Summary of Graph Datasets in Subgraph Matching Research

This blog summarizes the data graphs that are frequently used in isomorphism-based subgraph matching algorithm/system research. The surveyed literature is listed in the “Reference” section.

Problem Definition of Isomorphism-based Subgraph Matching

Given a single large data graph $D$ and a small query graph $q$, the target of subgraph isomorphism is to find all subgraphs of $D$ that are isomorphic to $q$.

The data graph and query graph may have labels attached to the vertices and/or edges. In those cases, a subgraph of $D$ matches the query graph $q$ if and only if they are isomorphic and their corresponding vertex/edge labels match.

Classification of Graph Datasets

The graph datasets that are used as data graphs in research can be grouped into two groups: real-world graphs and synthetic graphs.

Real-world Graphs

The statistics and description of the real-world graph datasets are summarized in the following table. Each graph dataset is given a unified code name.

Note: The statistics of each graph are retrieved from the literature. Their precision values depend on how to process the dataset files. Since different authors may process the original dataset files in different ways, it is common that the statistics do not agree with each other in literature.
◆ ◆ ◆ ◆
_ACTIVITY:_ List, in order, all the section headings that come after the title in the blog post on graph datasets.

_DATASET CONTENT:_
◆ ◆ ◆ ◆
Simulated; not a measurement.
{"formula": "Ba2ZnP2", "space_group": "Ibam", "property": "electronic permittivity and Born charges", "method": {"name": "HSE06 perturbation theory, with the ions held, on the structure from r²SCAN+rVV10", "program": "dft", "known_error": "In our tests of HSE06 on 19 crystals without moments, the electronic permittivity was typically 2% from the measured one, and at worst 35% too low."}, "notes": ["Those differ slightly, which adds to the error of any difference between the runs, and can by itself fail a check.", "The indices and the reflectance, at normal incidence, hold well below the gap and above the vibrations, and the polarisability is by Clausius and Mossotti's relation. A single permittivity is a mean over directions, and the single index and the reflectance follow from the mean electronic permittivity. The principal indices are listed lowest first, and the birefringence is their spread.", "Tensors have x along a and y in the plane of a and b, and a Born tensor is that of the atom at its site's listed position, with a row for each direction of the field.", "The structure's stability wasn't tested in HSE06."], "caution": "Some of these results are doubtful; see the notes after them.", "structure": {"cell": {"a": 6.747, "b": 13.142, "c": 6.366}, "sites": [["Ba", "8j", 0.1922, 0.36, 0], ["Zn", "4a", 0, 0, 0.25], ["P", "8j", 0.1978, 0.1052, 0]], "relaxed_in": "r²SCAN+rVV10", "starting_structure": "a calculated one, made by putting other elements into a structure from the Materials Project or the Crystallography Open Database and relaxing it with the learned potential PET-OMat"}, "values": {"electronic_permittivity": 7.96, "refractive_index": 2.82, "principal_refractive_indices": [2.714, 2.736, 3.008], "birefringence": 0.294, "reflectance_below_the_gap": 0.227, "electronic_polarisability_Å3_per_formula_unit": 23.5, "electronic_permittivity_tensor": [[7.48, 0, 0], [0, 7.36, 0], [0, 0, 9.05]], "born_charges_e": [{"site": "Ba", "mean": 2.64, "tensor": [[2.63, 0.55, 0], [0.19, 2.54, 0], [0, 0, 2.76]]}, {"site": "Zn", "mean": 1.55, "tensor": [[1.24, 0, 0], [0, 1.07, 0], [0, 0, 2.35]]}, {"site": "P", "mean": -3.42, "tensor": [[-3.25, -0.54, 0], [-0.48, -3.08, 0], [0, 0, -3.93]]}]}, "ground_state": {"method": "r²SCAN+rVV10", "program": "dft", "energy_above_hull_meV_per_atom": 0, "magnetic_order": "none"}, "notes_on_the_results": {"notes": ["The field's first k-mesh was too coarse, so HSE06's response is from a finer one.", "Where the gap without exact exchange is narrow or closed, as it is here, HSE06's electronic permittivity can be far off.", "The remaining notes are on the crystal's structure and ground state.", "At its size, the gap in r²SCAN+rVV10 is typically 20 to 40% too narrow, by our tests, and can be under half the real one."]}, "run_times": {"this_property": ["HSE06 single point (10 atoms, 32 k-points): 14 s on 16 vCPUs (Intel Xeon).", "HSE06 DFPT permittivity and Born charges with their ground state (10 atoms, 32 k-points): 11 min on 32 vCPUs (Intel Xeon).", "r²SCAN DFPT permittivity and Born charges with their ground state (10 atoms, 32 k-points): 45 s on 16 vCPUs (Intel Xeon).", "r²SCAN DFPT permittivity and Born charges with their ground state (10 atoms, 75 k-points, 400-point k-mesh for the density and further k-points of its own for the field's response): 56 s on 16 vCPUs (AMD EPYC).", "HSE06 DFPT permittivity and Born charges with their ground state (10 atoms, 135 k-points, further k-points of its own for the field's response): 2.5 min on 32 vCPUs (Intel Xeon).", "Together these used 7.9 vCPU-hours."]}}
◆ ◆ ◆ ◆
_RESULT OF THE EXERCISE:_
- Problem Definition of Isomorphism-based Subgraph Matching
- Classification of Graph Datasets
- Real-world Graphs